Metamath Proof Explorer

Theorem elfvmptrab1w

Description: Implications for the value of a function defined by the maps-to notation with a class abstraction as a result having an element. Here, the base set of the class abstraction depends on the argument of the function. Version of elfvmptrab1 with a disjoint variable condition, which does not require ax-13 . (Contributed by Alexander van der Vekens, 15-Jul-2018) (Revised by Gino Giotto, 26-Jan-2024)

Ref Expression
Hypotheses elfvmptrab1w.f 
|- F = ( x e. V |-> { y e. [_ x / m ]_ M | ph } )
elfvmptrab1w.v 
|- ( X e. V -> [_ X / m ]_ M e. _V )
Assertion elfvmptrab1w 
|- ( Y e. ( F ` X ) -> ( X e. V /\ Y e. [_ X / m ]_ M ) )

Proof

Step Hyp Ref Expression
1 elfvmptrab1w.f 
 |-  F = ( x e. V |-> { y e. [_ x / m ]_ M | ph } )
2 elfvmptrab1w.v 
 |-  ( X e. V -> [_ X / m ]_ M e. _V )
3 elfvdm 
 |-  ( Y e. ( F ` X ) -> X e. dom F )
4 1 dmmptss 
 |-  dom F C_ V
5 4 sseli 
 |-  ( X e. dom F -> X e.
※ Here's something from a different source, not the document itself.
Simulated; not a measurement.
{"formula": "ZnCO3", "space_group": "R-3c", "property": "relaxed structure and ground state", "method": {"name": "optB86b-vdW", "program": "VASP 6.6.1", "in_general": "The crystal is relaxed with density functional theory in VASP, a plane-wave PAW code, using optB86b-vdW, a nonlocal van der Waals functional, with spin. DFT starts from a learned potential's guess (PET-MAD or PET-OMat) where that lies near the starting structure, and from the starting structure too where the guess goes far. A few collinear magnetic orders are tried wherever a moment survives, and the relaxation keeps the starting symmetry unless such an order lowers it. All this is at 0 K, for perfectly ordered crystals, without zero-point energy, spin–orbit coupling or a Hubbard U. VASP gives the energies, forces and stresses, and our own optimiser moves the atoms and the cell, with the stress corrected for the finite cutoff."}, "structure": {"cell": {"a": 4.682, "c": 14.958}, "sites": [["Zn", "6b", 0, 0, 0], ["C", "6a", 0, 0, 0.25], ["O", "18e", 0.2765, 0, 0.25]], "relaxed_in": "optB86b-vdW", "starting_structure": "a measured one from the Crystallography Open Database", "before_relaxation": {"space_group": "R-3c", "cell": {"a": 4.653, "c": 15.025}, "sites": [["Zn", "6b", 0, 0, 0], ["C", "6a", 0, 0, 0.25], ["O", "18e", 0.2764, 0, 0.25]]}}, "values": {"volume_Å3_per_atom": 9.46, "density_g_per_cm3": 4.4, "formation_energy_eV_per_atom": -1.539, "band_gap_eV": 3.69, "least_direct_gap_eV": 4.63, "magnetic_order": "none"}, "measured": ["Measured at an unlisted temperature: a = 4.653 Å and c = 15.025 Å (American Mineralogist 46, 1283, 1961; COD 9000099). The relaxed volume is 0.8% larger. In the measured cell, the relaxed fractional coordinates put every atom within 0.01 Å of its measured place."], "notes_on_the_results": {"notes": ["Relaxed ZnCO₃: space group R-3c, 10 atoms in the primitive cell, 9.46 Å³ per atom, 4.40 g/cm³", "Neighbours: Zn has 6 O at 2.12 Å [ZnO₆ octahedron]. C has 3 O at 1.29 Å. O has 1 C at 1.29 Å and 2 Zn at 2.12 Å. The shortest Zn–Zn distance is 3.68 Å.", "Formation energy: −1.539 eV per atom, from hcp Zn (space group P6_3/mmc), graphite (space group P6_3/mmc) and O₂ molecules.", "Magnetism: no moments survive from a start with parallel spins.", "Band gap (optB86b-vdW): 3.69 eV, indirect, from the zone-boundary point k = (0, 0.5, 1) to a point near k = (0, 0, 1). The least direct gap is 4.63 eV, at a point near k = (0, 0, 0.61). Here k is in the reciprocal axes of the conventional cell."]}, "run_times": {"this_calculation": ["VASP, optB86b-vdW single point, 2 runs (10 atoms): 31 s (4×4×4 k-mesh, spin-polarised, light settings) and 39 s (200 k-points) on 16 vCPUs (Intel Xeon).", "The learned potential PET-OMat, finite-difference Hessian to precondition DFT's relaxation (10 atoms): 16 s on 4 vCPUs (AMD EPYC).", "VASP, optB86b-vdW relaxation (10 atoms, 4×4×4 k-mesh, 3 steps): 58 s on 16 vCPUs (Intel Xeon).", "VASP, optB86b-vdW single point with band energies (10 atoms, 108 k-points, bands at 137 k-points): 69 s on 16 vCPUs (Intel Xeon).", "Together these used 54 vCPU-minutes."]}}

V )
6 rabexg 
 |-  ( [_ X / m ]_ M e. _V -> { y e. [_ X / m ]_ M | [. X / x ]. ph } e. _V )
7 5 2 6 3syl 
 |-  ( X e. dom F -> { y e. [_ X / m ]_ M | [. X / x ]. ph } e. _V )
8 nfcv 
 |-  F/_ x X
9 nfsbc1v 
 |-  F/ x [. X / x ]. ph
10 nfcv 
 |-  F/_ x M
11 8 10 nfcsbw 
 |-  F/_ x [_ X / m ]_ M
12 9 11 nfrabw 
 |-  F/_ x { y e. [_ X / m ]_ M | [. X / x ]. ph }
13 csbeq1 
 |-  ( x = X -> [_ x / m ]_ M = [_ X / m ]_ M )
14 sbceq1a 
 |-  ( x = X -> ( ph <-> [. X / x ]. ph ) )
15 13 14 rabeqbidv 
 |-  ( x = X -> { y e. [_ x / m ]_ M | ph } = { y e. [_ X / m ]_ M | [. X / x ]. ph } )
16 8 12 15 1 fvmptf 
 |-  ( ( X e. V /\ { y e. [_ X / m ]_ M | [. X / x ]. ph } e. _V ) -> ( F ` X ) = { y e. [_ X / m ]_ M | [. X / x ]. ph } )
17 5 7 16 syl2anc 
 |-  ( X e. dom F -> ( F ` X ) = { y e. [_ X / m ]_ M | [. X / x ]. ph } )
18 17 eleq2d 
 |-  ( X e. dom F -> ( Y e. ( F ` X ) <-> Y e. { y e. [_ X / m ]_ M | [. X / x ]. ph } ) )
19 elrabi 
 |-  ( Y e. { y e. [_ X / m ]_ M | [. X / x ]. ph } -> Y e. [_ X / m ]_ M )
20 5 19 anim12i 
 |-  ( ( X e. dom F /\ Y e. { y e. [_ X / m ]_ M | [. X / x ]. ph } ) -> ( X e. V /\ Y e. [_ X / m ]_ M ) )
21 20 ex 
 |-  ( X e. dom F -> ( Y e. { y e. [_ X / m ]_ M | [. X / x ]. ph } -> ( X e. V /\ Y e. [_ X / m ]_ M ) ) )
22 18 21 sylbid 
 |-  ( X e. dom F -> ( Y e. ( F ` X ) -> ( X e. V /\ Y e. [_ X / m ]_ M ) ) )
23 3 22 mpcom 
 |-  ( Y e. ( F ` X ) -> ( X e. V /\ Y e. [_ X / m ]_ M ) )